Monday, November 1, 2004

Independence Air Cuts Flights, Hikes Fares After $82M Loss

Revenue Falls Short Of Expectations

After burning through more than $147 million of its cash reserves in the third quarter, Flyi [FLYI], the parent of Independence Air, is taking steps to cut back on its expenses.

Still not totally independent, Flyi posted an $82.7 million loss, or $1.82 per share, on revenue of $119.6 million in the three-month period ending Sept. 30. During the third quarter, Flyi was still flying for United Airlines [UALQ] and Delta Air Airlines [DAL]. Its code-share arrangement ended in August with United and it ends this week with Delta.

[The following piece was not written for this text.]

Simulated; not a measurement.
{"formula": "CsAu2PS4", "space_group": "I222", "property": "band gap", "method": {"name": "HSE06, without phonons or spin–orbit coupling, but for the values that name the coupling", "program": "dft", "known_error": "In our tests on 150 semiconductors to which it gave 1 to 4 eV, HSE06 missed the measured gap by 0.3 eV on average, and was up to about 1 eV too narrow in ionic ones."}, "notes": ["HSE06's band edges were sought on its k-mesh, at points where the ground state's bands lie at or near their edges, and where its own levels pointed to a narrower gap. So a place that symmetry doesn't fix is usually taken from those bands, and is only rough.", "The change that spin–orbit coupling makes to the gap is from HSE06 made self-consistent with it.", "In our tests on 16 gaps under 4 eV, HSE06 with the coupling was 0.2 eV narrower than measured on average, and it can be 1 eV narrower in an ionic crystal.", "Coordinates of k are in the reciprocal axes of the conventional cell."], "values": {"band_gap_eV": 2.65, "gap_type": "indirect", "valence_top_at": "zone-boundary point k = (0, 0, 1)", "conduction_bottom_at": "near k = (0.25, 0, 1)", "least_direct_gap_eV": 2.77, "least_direct_gap_at": "near k = (0.17, 0, 1)", "band_gap_with_spin_orbit_eV": 2.54, "least_direct_gap_with_spin_orbit_eV": 2.62}, "structure": {"cell": {"a": 6.072, "b": 8.067, "c": 8.747}, "sites": [["Cs", "2a", 0, 0, 0], ["Au", "4j", 0, 0.5, 0.1675], ["P", "2c", 0, 0, 0.5], ["S", "8k", 0.1827, 0.1569, 0.3615]], "relaxed_in": "r²SCAN+rVV10", "starting_structure": "a calculated one from the Alexandria database"}, "ground_state": {"method": "r²SCAN+rVV10", "program": "dft", "energy_above_hull_meV_per_atom": 41, "band_gap_eV": 2.0, "band_gap_with_spin_orbit_eV": 1.88, "magnetic_order": "none"}, "notes_on_the_results": {"notes": ["At their nearest, the two edges' k-points lie 0.26 Å⁻¹ apart."]}, "run_times": {"this_property": ["HSE06 single point with band energies, 2 runs (8 atoms): 17 s (3×3×3 k-mesh, bands at 4 k-points) and 20 s (45 k-points, bands at 6 k-points) on 16 vCPUs (Intel Xeon).", "HSE06+SOC single point with band energies (8 atoms, 3×3×3 k-mesh, bands at 4 k-points): 65 s on 16 vCPUs (AMD EPYC).", "Together these used 27 vCPU-minutes."]}}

A year ago, the company earned $21.3 million on revenue of $221 million from its code-share contracts.

Flyi CEO Kerry Skeen told analysts last week that the revenues from Independence had not met expectations. The carrier had a load factor of 44.4 percent in September. Skeen had earlier projected load factors reaching 60 percent by summer's end.

Rising fuel prices - now much higher than when its business plan was crafted - has also hurt the carrier.

To fill the planes, Skeen said the carrier is reversing a decision made in the early planning process by listing its flights on Galileo, a global distribution system used by travel agents. The change, he said, should result in greater business travel booking. Following the lead of established low-fare carriers, Independence initially tried to avoid using a third-party distributor to hold down its costs.

Prior to the earnings release, UBS analyst Robert Ashcroft had predicted that Flyi would seek bankruptcy by the end of the year (CRAN, Oct. 25). A motive, he cited, is a $98 million lease payment due Jan. 2, 2005.

Skeen said that the carrier is now negotiating to reduce or delay the payment on its Bombardier [BBD] CRJ 200 jets. The carrier ended the quarter with $198 million in cash on hand. Skeen would not predict what the cash balance would be at year's end. Without being specific, he excepts large fourth quarter losses.

Flyi in December will begin raising some of its lower-tiered fares by more than $10 a ticket. With the December schedule, Skeen said the carrier would reduce its frequency into cities in the Northeast and Midwest. The changes are designed to boost load factors and were described as a "seasonal adjustment" with more planes being directed to Florida routes.

A cornerstone of the Flyi business plan is the use of Airbus 319s on leisure and long-haul routes. While it has received its first two A319s, Skeen said the carrier has not been certified to fly the planes. It was scheduled to begin Airbus flights to Orlando and Tampa this week. Instead, he said, it will fly those routes with its RJs.